_WORK REQUEST_
Once the line with "When the (100)" is found in the data, output it and each following line exactly, up to and including the line with "When a free-standing 2D crystal of WSeS", and nothing before or after.

=======

Calculated properties

When a (0 1 0) slab of α-Bi2O3 (8.1 Å film) is calculated with r2SCAN, the ionisation energy is 5.3 eV.
When a (11-20) slab of α-AlH3 (11.0 Å film) is calculated with PBEsol, the surface energy is 0.7 J m⁻².
When a (11-20) slab of Si2CGe (P6_3mc) (5.1 Å film) is calculated with optB88-vdW, the workfunction is 4.8 eV.
When a free-standing 2D crystal of VS2 is calculated with PBE, the electronic DOS in a window of about ±0.4 eV centered on the Fermi energy is 0.547 states/eV per atom, the spin polarization near the Fermi level is -0.70 % and the highest spin magnetic moment among all atomic sites is 0.400 μB.
When the neutral V_Mg defect in CaMgO2 (R-3m) (28-atom cell, from the pure elements) is calculated with PBE (remark: doubtful: it includes the strain energy of another functional's geometry), the E_form is 7.8 eV.
When a sheet of MnNi2Cl6 (C2/m) (1 layer) is calculated with rev-vdW-DF2, the ionisation energy is 6.3 eV.
When the (010) surface of Lu2AlGaB8 (Amm2) (13.8 Å film) is calculated with r2SCAN, the surface energy is 2.9 J m⁻².
We ran PET-OMat-S (machine-learned potential) on PdNi2Si6 (Fmmm) and found that its atomic volume is 14 Å^3/atom.
When the (100) surface of YNi2B2C (I4/mmm) (5.3 Å film) is calculated with PBE, the electronic DOS in a window of about ±0.2 eV centered on the Fermi energy is 0.537 states/eV per atom.
When TaZrS2Se2 (Pm) is calculated with rev-vdW-DF2, the atomic volume is 22 Å^3/atom.
We ran PBEsol on the Cd_In defect in GaInS3 (R32) (1 in 6) and found that its energy of substitution is 1.3 eV.
When a (11-20) slab of Li2HCl (R-3m) (11.6 Å film) is calculated with PBE (remark: doubtful: it includes the strain energy of another functional's geometry), the surface energy is 0.3 J m⁻².
When a free-standing 2D crystal of GaInSSe (R3m) (4 layers) is calculated with optB86b-vdW, the calculated direct gap Eg,dir is 0.482 eV.
When a neutral H interstitial in In6GaSb (P-6m2) (24-atom cell, from the pure elements) is calculated with PBE, the E_form is 0.5 eV.
When Pb4Te3S (Pm-3m) is calculated with rev-vdW-DF2, the atomic volume is 34 Å^3/atom.
When the Al_Ga defect in 2H-GaAs (1 in 24) is calculated with PBEsol, the energy of substitution is -0.2 eV.
When a (11-20) slab of PbSb2O6-type CaSb2O6 (8.0 Å film) is calculated with r2SCAN, the electron affinity is 5.1 eV.
When GaIn2PAs2 (I-4m2) is calculated with HSE06, the calculated E_gap is 0.6 eV.
We ran PET-MAD-S 1.6 (machine-learned potential) on the neutral V_Te defect in CdTe (32-atom cell, Te-rich) and found that its E_form is 2.9 eV.
We ran WC on SnBaO2 (P2_1/c) and found that its calculated E_gap is 1.4 eV.
When a free-standing 2D crystal of WSeS is calculated with PBEsol, the calculated E_gap is 1.8 eV.
When ZnHg2Cd2Te5 (Cm) is calculated with PBEsol, the lattice constant a is 7.858 Å, the lattice parameter b is 4.539 Å and the unit-cell parameter c is 18.77 Å.
When a sheet of GeC (P63/mmc) (5 layers) is calculated with LDA+SOC, the ionisation energy is 5.2 eV.
We ran HSE06@PBE on a (0 0 1) slab of Ge (Cmcm) (19.8 Å film, hydrogen-capped) (remark: doubtful: the step to a band edge, which was taken from another method's bands, may not hold here) and found that its calculated direct gap Eg,dir is 0.808 eV.
When a free-standing 2D crystal of Mo4TeSe7 is calculated with PBE, the average distance from each atom to its closest neighbor is 2.557 Å, the distance between the outermost atomic planes is 3.557 Å, the lattice constant a is 6.687 Å, the Se–neighbour distance averaged over the 3 closest atoms is 2.543 Å and the Te–neighbour distance averaged over the 3 closest atoms is 2.717 Å.
When AgSb2AlSe5 (P3m1) is calculated with r²SCAN+rVV10, the electronic DOS in a window of about ±0.2 eV centered on the Fermi energy is 0.135 states/eV per atom.
When a free-standing 2D crystal of LaI2 (I4/mmm) (2 layers) is calculated with r²SCAN+rVV10, the workfunction is 3.9 eV.
When Mo2Ca2Sr3BaO12 (P-4m2) is calculated with TASK (remark: doubtful: the result may have an error that comes from the set-up or the analysis), the average electron effective mass is 1.05 mₑ.
When the (10-10) surface of HfTi2N3 (P-3m1) (10.6 Å film) is calculated with BLYP, the workfunction is 3.3 eV.
We ran PBE on the Hf_Y defect in M-type TaYO4 (1 in 4) and found that its total spin moment per cell is 0.999 μB and its highest spin magnetic moment among all atomic sites is 0.452 μB.
When a (0 0 1) slab of Cu (16.3 Å film) is calculated with PET-OMat-S (machine-learned potential), the surface energy is 1.6 J m⁻². Experimentally, Cu (Fm-3m) has a mean surface energy of 1.67 J/m² (near melting point).
When Ti2SiGe3 (P2/c) is calculated with PBE, the calculated E_gap is 0.0 eV.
Calculated properties

Q: What does DFT-HSE06 give for Ge2Mn2U (space group I4/mmm)?
A: The average DOS within approximately ±0.2 eV of the Fermi level is 0.317 states/eV per atom, the spin polarisation in the vicinity of the Fermi level is -5.59 % and the maximum local spin moment is 4.090 μ_B.

Q: What does DFT-HSE06 give for Mg2S2SeZn (space group I4mm)?
A: The onset of the high-absorption region (α ≥ 10/μm) is 4.041 eV, the optical reflectance for 589 nm light is 20.05 %, the n at 589 nm is 2.621, the imaginary refractive index (589 nm) is 0.000, the n at 193 nm is 3.203 and the imaginary refractive index (193 nm) is 1.945.

Task: estimate the PET-OMat-S (machine-learned potential) result for Os5Ir (space group Amm2).
Answer: bulk elastic modulus 373 GPa

Task: estimate the DFT-PBEsol result for ordered K2Na0.5Li0.5BP2 (space group Cm) (at 3 GPa).
Answer: onset of the high-absorption region (α ≥ 10/μm) 2.272 eV, optical reflectance for 589 nm light 29.03 %, n at 589 nm 3.328, imaginary refractive index (589 nm) 0.162, n at 193 nm 1.804 and imaginary refractive index (193 nm) 1.578

Q: What does DFT-r2SCAN give for Co3MoW2 (space group Pmm2) (at 1.5 GPa)?
A: The average DOS within approximately ±0.2 eV of the Fermi level is 1.076 states/eV per atom.

Q: What does HSEsol give for CoCuNiW (space group Pmmm)?
A: The volume is 11.6 Å³/atom.

Q: What does DFT-r2SCAN give for Ca3Fe2O5I2 (space group I4/mmm)?
A: The volume is 17.7 Å³/atom.

Q: What does DFT-r2SCAN give for CaCoMoO6Sr (space group P4/n)?
A: The formation enthalpy is -2.53 eV/atom.

Q: What does DFT-HSE06 give for ReS4Sn (space group C2/m) (at 2 GPa)?
A: The magnetic moment per atom is 0.28 μB/atom.

Task: estimate the DFT-r2SCAN result for CoFe2Ni (space group P4/mmm).
Answer: magnetic moment per atom 2.11 μB/atom

Experiment gives C48H26N20 (P-1) at ambient pressure a volume of 10.90 Å³/atom (200 K, diffraction).
Task: estimate the rVV10 result for C48H26N20 (space group P-1) (at 3 GPa).
Answer: volume 9.3 Å³/atom

Task: estimate the DFT-r2SCAN result for AgAl4CoRh2 (space group R-3m).
Answer: volume 13.5 Å³/atom

In experiments on UGeS (P4/nmm), the volume is 20.11 Å³/atom (diffraction).
Task: estimate the HSEsol result for UGeS (space group P4/nmm).
Answer: volume 20.0 Å³/atom

Q: What does MACE-MPA-0 (machine-learned potential) give for MgSc2Te4 (space group Ama2)?
A: The formation enthalpy is -0.93 eV/atom.

Task: estimate the r2SCAN+rVV10 result for Mo2Te8TiW (space group Imm2).
Answer: largest Mo–ligand distance in the first coordination shell 2.736 angstrom

Q: What does DD-r2SCANH give for CCsN (space group Pmmn)?
A: The calculated band-gap energy is 9.18 eV.

Q: What does HISS+SOC give for AgF5Mg2 (space group Cmcm) (+2% biaxial strain in the (001) plane)?
A: The volume is 12.9 Å³/atom.

Q: What does DFT-r2SCAN give for Co6Ir3MoNb2 (space group Pmmm) (+2.4% biaxial strain in the (001) plane)?
A: The calculated band-gap energy is 0.00 eV.

Task: estimate the HSE06+BSE result for C2H4O2SSe (space group Pc).
Answer: lowest direct exciton binding energy 1.975 eV and BSE refractive index at 589 nm 1.878

When Cl2Cu (C2/m) is measured, the ordered moment is 0.5 μB (for Cu, at 2 K, by neutron diffraction, on a powder).
Task: estimate the MN15 result for Cl2Cu (space group P21/c).
Answer: maximum local spin moment 0.587 μ_B

Task: estimate the DFT-HSE06 result for Cd5Mg2Te7 (space group R3m) (+2.25% biaxial strain in the (0001) plane).
Answer: unit-cell edge length a 4.726 angstrom, c-axis lattice parameter 77.74 angstrom, crystallographic density D_x 4.981 g/cc, mean NN distance 2.834 angstrom, shortest Cd nearest-neighbour distance 2.847 angstrom and largest Cd–ligand distance in the first coordination shell 2.872 angstrom

Task: estimate the DFT-r2SCAN result for ordered Ga0.375Al0.625N (space group Pm) (Pm order with 50% unlike pairs).
Answer: volume 10.8 Å³/atom

Task: estimate the WC result for Y2ScAlO6 (space group C2/m).
Answer: harmonic average of the effective mass of holes over crystal directions 1.034 m_e

Task: estimate the TPSS result for Ti3Pd3GeSi2 (space group Imm2).
Answer: formation enthalpy -0.59 eV/atom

First-principles data

Within r2SCAN-L, Y_Ti in L12 TiPt3 (Pm-3m) (1 out of 8) (remark: doubtful: it includes the strain energy of another functional's geometry) is found to have an energy of substitution of -0.93 eV.
Within r2SCAN meta-GGA, Sr2CaAs2O8 (R-3m) is found to have a calculated density of 4.616 g/cc, an avg. NN distance rNN of 1.854 Å, a cell parameter a of 5.567 Å, a unit-cell edge length c of 19.83 Å and an average bond length from As to its 4 closest atoms of 1.696 Å.
Within r2SCAN meta-GGA, the (11-20) surface of Mg2Au4AgAl (R-3m) (6.8 Å film) is found to have a surface energy per unit area of 0.93 J m⁻².
Within GGA-PBEsol, BaCuBi (P-6m2) (remark: without LO-TO splitting) is found to have a highest optical phonon frequency at Γ of 158 cm^-1.
Within MACE-MPA-0 (machine-learned potential), PtPd5Ag4 (P4/mmm) is found to have a shear modulus (VRH average) of 42.85 GPa, a modulus of elasticity (Hill average) of 115.0 GPa, a c11 of 195.5 GPa, a c12 of 57.58 GPa, a c13 of 108.0 GPa and a c33 of 153.7 GPa.
Within r2SCAN meta-GGA, LaWN2 (C2/m) is found to have a calculated band-gap energy of 0.00 eV.
Ge4SeTe3 (Cm) was studied in r2SCAN meta-GGA, where its cell parameter a equals 12.02 Å, its cell parameter along the b axis equals 8.233 Å and its unit-cell edge length c equals 4.371 Å.
the YbAgBi (10-10) surface (P63mc) (film 8.3 angstroms in thickness) was studied in r2SCAN meta-GGA (remark: doubtful: the average over energy may be far from the value at the Fermi level itself, and can even change the other way), where its density of states within about 0.2 eV of the Fermi energy equals 3.849 states/eV per atom.
Within PET-OMat-S (machine-learned potential), RhIn3 (Pnma) is found to have a volume per atom of 21.4 Å³/atom.
I_Br in Cs2OsCl5Br (I4mm) (1 out of 4) was studied in r2SCAN meta-GGA, where its energy of substitution equals 0.46 eV.
NiAu4Ag (P4/mmm) was studied in MACE-MPA-0 (machine-learned potential), where its volume per atom equals 16.8 Å³/atom.
Al_Ge in Co2Ge (P4/nmm) (1 out of 8) was studied in GGA-PBEsol, where its density of states within about 0.4 eV of the Fermi energy equals 1.101 states/eV per atom, its degree of spin polarisation around EF equals -58.71 %, its net spin magnetisation per cell equals 15.17 μ_B and its maximum spin magnetic moment on a single atom equals 1.061 μ_B.
Sb_Zn in Cu2ZnSiSe4 (Pmn21) (1 out of 4) was studied in r2SCAN meta-GGA, where its net spin magnetisation per cell equals 1 μ_B and its maximum spin magnetic moment on a single atom equals 0.334 μ_B.
N_O (next to 2 Cd and 2 Sn) in MgCd2Sn3O6 (P1) (1 out of 12) was studied in r2SCAN+D3(BJ), where its net spin magnetisation per cell equals 1 μ_B and its maximum spin magnetic moment on a single atom equals 0.362 μ_B.
Within GGA-PBEsol, Li_Ga in Ga2S2Te (I41md) (1 out of 12) is found to have a calculated largest spacing between adjacent energy levels near the Fermi level of 0.830 eV and a calculated electronic gap between occupied and empty levels of 0.830 eV.
Within HSEsol, the (100) surface of Ag2CuInS4 (I-4) (8.4 Å film) is found to have a density of states within about 0.2 eV of the Fermi energy of 0.271 states/eV per atom.
Within rev-vdW-DF2, the La3W2N6 (101) surface (I4/mmm) (film 7.8 angstroms in thickness) is found to have an electron work function of 3.15 eV.
Zn_Ga in Nb2GaN (P63/mmc) (25% Zn-doped) was studied in optB86b-vdW, where its density of states within about 0.4 eV of the Fermi energy equals 0.503 states/eV per atom.
the In3Sn (100) surface (I4/mmm) (film 9.4 angstroms in thickness) was studied in GGA-PBEsol, where its electron work function equals 4.04 eV.
Y_Hf in HfTa3C2 (P-3m1) (1 out of 6) was studied in r2SCAN-L, where its density of states within about 0.4 eV of the Fermi energy equals 0.526 states/eV per atom.
V_Ag^{×} (site 4 of 5) in Ag12InSn3 (P4/mmm) (32-atom simulation cell, with respect to the elemental phases) was studied in r2SCAN+SOC (remark: doubtful: it includes the strain energy of another functional's geometry), where its defect formation energy equals 0.48 eV.
the Pb3SSe2 (010) surface (P21/m) (film 4.3 angstroms in thickness) was studied in HSE06 hybrid DFT, where its calculated band-gap energy equals 2.24 eV.
In experiments on SrTiO3 (Pm-3m), the band gap is 3.2 eV (298 K). Within HSE06 hybrid DFT, SrTiO3 (P21/m) is found to have a calculated band-gap energy of 5.84 eV.
Within r2SCAN meta-GGA, HfRuPtSi2 (I-4m2) is found to have a volume per atom of 15.4 Å³/atom.
Within GGA-PBEsol, RhIr2Te6 (C2/m) is found to have a volume per atom of 23.5 Å³/atom.
In experiments on BaAl2Ge2 (I4/mmm), the volume is 23.56 Å³/atom (diffraction). Within optB88-vdW, BaAl2Ge2 (Fmmm) is found to have a volume per atom of 23.9 Å³/atom.
Within r2SCAN meta-GGA, a neutral Ir vacancy (next to 12 Ir) in Ir7Zn (Fm-3m) (32-atom cell, Zn-rich) (remark: doubtful) is found to have a defect formation energy of 2.85 eV.
A neutral O vacancy (site 2 of 4) in Na4TiO4 (P-1) (36-atom cell, from the pure elements) was studied in r2SCAN meta-GGA, where its defect formation energy equals 6.05 eV.
Hg_In in InGa2AlP4 (Pm) (1 out of 4) was studied in HSE06 hybrid DFT, where its energy of substitution equals 1.91 eV.
Within HSE06 hybrid DFT, In_Zn in MgZn2S3 (Cm) (1 out of 10) is found to have a calculated largest spacing between adjacent energy levels near the Fermi level of 2.252 eV, a calculated electronic gap between occupied and empty levels of 0.486 eV, a net spin magnetisation per cell of 1 μ_B and a maximum spin magnetic moment on a single atom of 0.278 μ_B.
the ordered Rb0.5K0.5Cl (110) surface (Fm-3m) (film 5.4 angstroms in thickness) was studied in HSE06 hybrid DFT, where its valence band maximum below the vacuum level equals 6.43 eV.
the HfPtGe (001) surface (Pnma) (film 11.5 angstroms in thickness) was studied in r2SCAN meta-GGA, where its avg. NN distance rNN equals 2.607 Å, its height difference between the highest and lowest nuclei in the film equals 10.15 Å and its smallest interatomic separation equals 2.502 Å.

=======

_SOLUTION TO THIS PROBLEM_
When the (100) surface of YNi2B2C (I4/mmm) (5.3 Å film) is calculated with PBE, the electronic DOS in a window of about ±0.2 eV centered on the Fermi energy is 0.537 states/eV per atom.
When TaZrS2Se2 (Pm) is calculated with rev-vdW-DF2, the atomic volume is 22 Å^3/atom.
We ran PBEsol on the Cd_In defect in GaInS3 (R32) (1 in 6) and found that its energy of substitution is 1.3 eV.
When a (11-20) slab of Li2HCl (R-3m) (11.6 Å film) is calculated with PBE (remark: doubtful: it includes the strain energy of another functional's geometry), the surface energy is 0.3 J m⁻².
When a free-standing 2D crystal of GaInSSe (R3m) (4 layers) is calculated with optB86b-vdW, the calculated direct gap Eg,dir is 0.482 eV.
When a neutral H interstitial in In6GaSb (P-6m2) (24-atom cell, from the pure elements) is calculated with PBE, the E_form is 0.5 eV.
When Pb4Te3S (Pm-3m) is calculated with rev-vdW-DF2, the atomic volume is 34 Å^3/atom.
When the Al_Ga defect in 2H-GaAs (1 in 24) is calculated with PBEsol, the energy of substitution is -0.2 eV.
When a (11-20) slab of PbSb2O6-type CaSb2O6 (8.0 Å film) is calculated with r2SCAN, the electron affinity is 5.1 eV.
When GaIn2PAs2 (I-4m2) is calculated with HSE06, the calculated E_gap is 0.6 eV.
We ran PET-MAD-S 1.6 (machine-learned potential) on the neutral V_Te defect in CdTe (32-atom cell, Te-rich) and found that its E_form is 2.9 eV.
We ran WC on SnBaO2 (P2_1/c) and found that its calculated E_gap is 1.4 eV.
When a free-standing 2D crystal of WSeS is calculated with PBEsol, the calculated E_gap is 1.8 eV.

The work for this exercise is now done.